The first few minutes in a car with a stranger are always the most tense. You've got all your antennae working to figure out the score, and so does the driver. You can both feel the vibes. It's as if every human is surrounded by their own electromagnetic field. Most of the time a simple conversation starts itself and the atmosphere soon clears, but not always.

I once got into a Cadillac in Iowa. The car was immaculate inside and out. So was the driver, even though he was probably 90 years old. He didn't say a word for half an hour. He just drove smoothly through the cornfields. He eventually turned his white head toward me and said, “Well, if you're plannin' on killin' me, you might as well git it over with.” I didn't know whether to laugh or cry. After I finally convinced him that I didn't want anything more than a lift, he told me how he'd fought in the Great War and then hitchhiked from New York City back to Iowa. “I was still in uniform,” he said. “There weren't many cars but not one ever passed me by.” He ended up taking me to the VFW and forcing me to eat two whole meals because he said I looked like I could use a little meat on my bones.

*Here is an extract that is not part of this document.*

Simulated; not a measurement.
{"formula": "Pd2AuF8", "space_group": "C2/m", "property": "infrared spectrum", "method": {"name": "r²SCAN, from the harmonic vibrations at Γ and the Born charges, with those charges from Berry phases, and with the electronic permittivity in HSE06", "program": "dft", "known_error": "In our tests of r²SCAN on 200 measured infrared and Raman lines of 41 crystals, half of the frequencies were within 1.6% and nine in ten within 7%, soft ones worst, but no intensity was compared with a measurement; none of those tests was on a magnet."}, "notes": ["In our tests HSE06's electronic permittivity was 5% below the measured one in MnO, and 7 to 25% below PBEsol+U's in four oxides.", "By symmetry, the optical modes are 9Ag + 6Bg, seen in Raman spectra alone; and 6Au + 9Bu, seen in infrared spectra alone.", "Only a few kinds of bond are examined in naming a mode's motion, so it may also stretch others.", "The magnetic order has less symmetry than the atoms, and the modes are averaged over its domains, so any splitting that it causes is left out.", "The lines are at their harmonic, transverse frequencies. Stability away from Γ wasn't calculated. Intensities are areas, averaged over directions and for a mole of the formula as it's written. A relative one has the largest as 100, and is null where symmetry forbids the line. Brackets give the direction of the field that is absorbed. Only the main shares of the kinetic energy are given.", "The values leave out spin–orbit coupling.", "The remaining notes are on the crystal's structure and ground state.", "r²SCAN can choose the wrong magnetic order, or give one to a crystal that really has none."], "caution": "The crystal's structure or ground state is in some doubt; see the notes after the results.", "structure": {"cell": {"a": 10.446, "b": 6.773, "c": 4.449, "beta": 91.24}, "sites": [["Pd", "4i", 0.3914, 0, 0.7518], ["Au", "2a", 0, 0, 0], ["F", "4i", 0.2101, 0, 0.7598], ["F", "4i", 0.4136, 0, 0.2528], ["F", "8j", 0.1055, 0.2085, 0.252]], "relaxed_in": "r²SCAN", "starting_structure": "a calculated one from the Alexandria database"}, "values": {"infrared_active_lines": 15, "strongest_line_cm-1": 516, "its_intensity_km_per_mol": 1518, "total_intensity_km_per_mol": 3109, "highest_polar_longitudinal_frequency_cm-1": 603, "lines": [{"frequency_cm-1": 46, "symmetry": "Bg", "relative_intensity": null, "raman_active": true, "kinetic_energy": "F 92%"}, {"frequency_cm-1": 91, "symmetry": "Bu (⊥ b)", "relative_intensity": 0, "raman_active": false, "kinetic_energy": "Au 60%, Pd 30%"}, {"frequency_cm-1": 105, "symmetry": "Bg", "relative_intensity": null, "raman_active": true, "kinetic_energy": "Pd 52%, F 48%"}, {"frequency_cm-1": 117, "symmetry": "Ag", "relative_intensity": null, "raman_active": true, "kinetic_energy": "F 55%, Pd 45%"}, {"frequency_cm-1": 119, "symmetry": "Au (∥ b)", "relative_intensity": 0, "raman_active": false, "kinetic_energy": "F 59%, Au 31%"}, {"frequency_cm-1": 125, "symmetry": "Ag", "relative_intensity": null, "raman_active": true, "kinetic_energy": "F 53%, Pd 47%"}, {"frequency_cm-1": 127, "symmetry": "Bu (⊥ b)", "relative_intensity": 0, "raman_active": false, "kinetic_energy": "Au 51%, Pd 30%, F 19%"}, {"frequency_cm-1": 146, "symmetry": "Au (∥ b)", "relative_intensity": 1, "raman_active": false, "kinetic_energy": "F 79%, Au 17%"}, {"frequency_cm-1": 165, "symmetry": "Bu (⊥ b)", "relative_intensity": 1, "raman_active": false, "kinetic_energy": "F 89%"}, {"frequency_cm-1": 168, "symmetry": "Ag", "relative_intensity": null, "raman_active": true, "kinetic_energy": "F 70%, Pd 30%"}, {"frequency_cm-1": 173, "symmetry": "Bg", "relative_intensity": null, "raman_active": true, "kinetic_energy": "F 100%"}, {"frequency_cm-1": 180, "symmetry": "Au (∥ b)", "relative_intensity": 0, "raman_active": false, "kinetic_energy": "F 97%"}, {"frequency_cm-1": 205, "symmetry": "Bu (⊥ b)", "relative_intensity": 3, "raman_active": false, "kinetic_energy": "F 91%"}, {"frequency_cm-1": 225, "symmetry": "Bg", "relative_intensity": null, "raman_active": true, "kinetic_energy": "F 99%"}, {"frequency_cm-1": 226, "symmetry": "Ag", "relative_intensity": null, "raman_active": true, "kinetic_energy": "F 64%, Pd 36%"}, {"frequency_cm-1": 251, "symmetry": "Au (∥ b)", "relative_intensity": 0, "raman_active": false, "kinetic_energy": "F 89%"}, {"frequency_cm-1": 268, "symmetry": "Bg", "relative_intensity": null, "raman_active": true, "kinetic_energy": "F 92%"}, {"frequency_cm-1": 296, "symmetry": "Ag", "relative_intensity": null, "raman_active": true, "kinetic_energy": "F 91%"}, {"frequency_cm-1": 330, "symmetry": "Bu (⊥ b)", "relative_intensity": 50, "raman_active": false, "kinetic_energy": "F 81%, Pd 19%", "motion": "stretches Pd–F"}, {"frequency_cm-1": 335, "symmetry": "Ag", "relative_intensity": null, "raman_active": true, "kinetic_energy": "F 96%", "motion": "stretches Pd–F"}, {"frequency_cm-1": 338, "symmetry": "Au (∥ b)", "relative_intensity": 0, "raman_active": false, "kinetic_energy": "F 70%, Pd 17%"}, {"frequency_cm-1": 346, "symmetry": "Bu (⊥ b)", "relative_intensity": 0, "raman_active": false, "kinetic_energy": "F 84%"}, {"frequency_cm-1": 397, "symmetry": "Bu (⊥ b)", "relative_intensity": 15, "raman_active": false, "kinetic_energy": "F 92%", "motion": "stretches Pd–F"}, {"frequency_cm-1": 402, "symmetry": "Ag", "relative_intensity": null, "raman_active": true, "kinetic_energy": "F 95%", "motion": "stretches Pd–F"}, {"frequency_cm-1": 441, "symmetry": "Ag", "relative_intensity": null, "raman_active": true, "kinetic_energy": "F 99%", "motion": "stretches Pd–F"}, {"frequency_cm-1": 470, "symmetry": "Bg", "relative_intensity": null, "raman_active": true, "kinetic_energy": "F 70%, Pd 30%", "motion": "stretches Pd–F"}, {"frequency_cm-1": 479, "symmetry": "Bu (⊥ b)", "relative_intensity": 10, "raman_active": false, "kinetic_energy": "F 98%", "motion": "stretches Pd–F"}, {"frequency_cm-1": 516, "symmetry": "Au (∥ b)", "relative_intensity": 100, "raman_active": false, "kinetic_energy": "F 79%, Pd 21%", "motion": "stretches Pd–F"}, {"frequency_cm-1": 565, "symmetry": "Ag", "relative_intensity": null, "raman_active": true, "kinetic_energy": "F 78%, Pd 22%", "motion": "stretches Pd–F"}, {"frequency_cm-1": 576, "symmetry": "Bu (⊥ b)", "relative_intensity": 21, "raman_active": false, "kinetic_energy": "F 80%, Pd 20%", "motion": "stretches Pd–F"}]}, "ground_state": {"method": "r²SCAN", "program": "dft", "energy_above_hull_meV_per_atom": 98, "magnetic_order": "antiferromagnetic"}, "notes_on_the_results": {"notes": ["The Born charges, as means over directions and each element's atoms, are 3.04 for Pd, 2.27 for Au and −1.04 for F. A line's dipole needn't follow from the mean Born charges, since their principal values run from 0.90 to 3.90 for Au and from −2.55 to −0.22 for F.", "The remaining notes are on the crystal's structure and ground state.", "In its magnetic order, a distortion strains the crystal by up to 0.4% and shifts atoms by up to 0.02 Å, which is averaged out in the structure that is given.", "Without a U, the gap in r²SCAN of a compound with moments on an open d shell can be several times too narrow."]}, "run_times": {"this_property": ["r²SCAN finite-difference Γ-point phonons with their ground state (22 atoms, 120 k-points, spin-polarised): 23 min on 16 vCPUs (Intel Xeon).", "r²SCAN single point with Berry-phase polarisation, 34 runs (22 atoms, 150 k-points, spin-polarised): 29 s to 2.0 min each on 16 vCPUs, summing to 47 min.", "HSE06 single point (22 atoms, 36 k-points, spin-polarised): 65 s on 16 vCPUs (Intel Xeon).", "HSE06 DFPT permittivity and Born charges with their ground state (22 atoms, 36 k-points, further k-points of its own for the field's response, spin-polarised): 41 min on 32 vCPUs (Intel Xeon).", "Together these used 41 vCPU-hours."]}}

Now I introduced myself to the driver.

“Calvin,” he said, and we shook. His hand was thick with muscle.

I took a guess. “You lay concrete.”

“Sewer line.”

I got him to tell me a little about his work, but he wasn't the talkative kind so I left it alone. He drove fast but knew how. At one gas station he bought us both candybars, at the next I bought us plastic-encased burritos.

Calvin was going home to Antonito to see his girlfriend and visit his family. After a few hours, as we got closer, he began to laconically point out the roadside attractions. A crocodile farm. The Jack Dempsey museum. A UFO observatory.

It was dusk when we pulled into Antonito. It had been the best ride of the day. Long, fast, no small talk. He showed me a house-cum-castle built of aluminum cans, then dropped me off.

Highway 285 south into New Mexico is a lonesome stretch, especially at night. The only vehicle that passed me was a Colorado State Patrol car. I didn't have my thumb out, but the patrolman knew exactly what I was up to. He also knew that I knew that if I was still here when he passed by again, he'd pick me up.

Hitchhiking is against the law almost everywhere. But the law is as malleable as the people who enforce it. I must have been picked up by the highway patrol fifty times. They put in you the backseat and run a check on you to make sure you didn't kill anybody lately. Then you get the lecture about how hitchhiking is illegal and they could put you in jail just like that if they wanted to. Be polite and keep your lip zipped and they'll sometimes just let you out and tell you to disappear.

The moon was up when the cop came back. A tractor-trailer was lumbering by and I had my thumb out. I was less than a hundred miles from Santa Fe, but nobody stops when it's dark. For one thing they can't see you until their headlights hit you, and then you can't help but look like a ghost or a prison escapee.

The cop was turning around and I was wondering if I might not be spending the night in the Conejos County jail, when the 18-wheeler inexplicably roared to a halt and the cab door uncorked like an opening in the night sky.

We made it to Santa Fe in two hours, riding through the velvet desert counting shooting stars.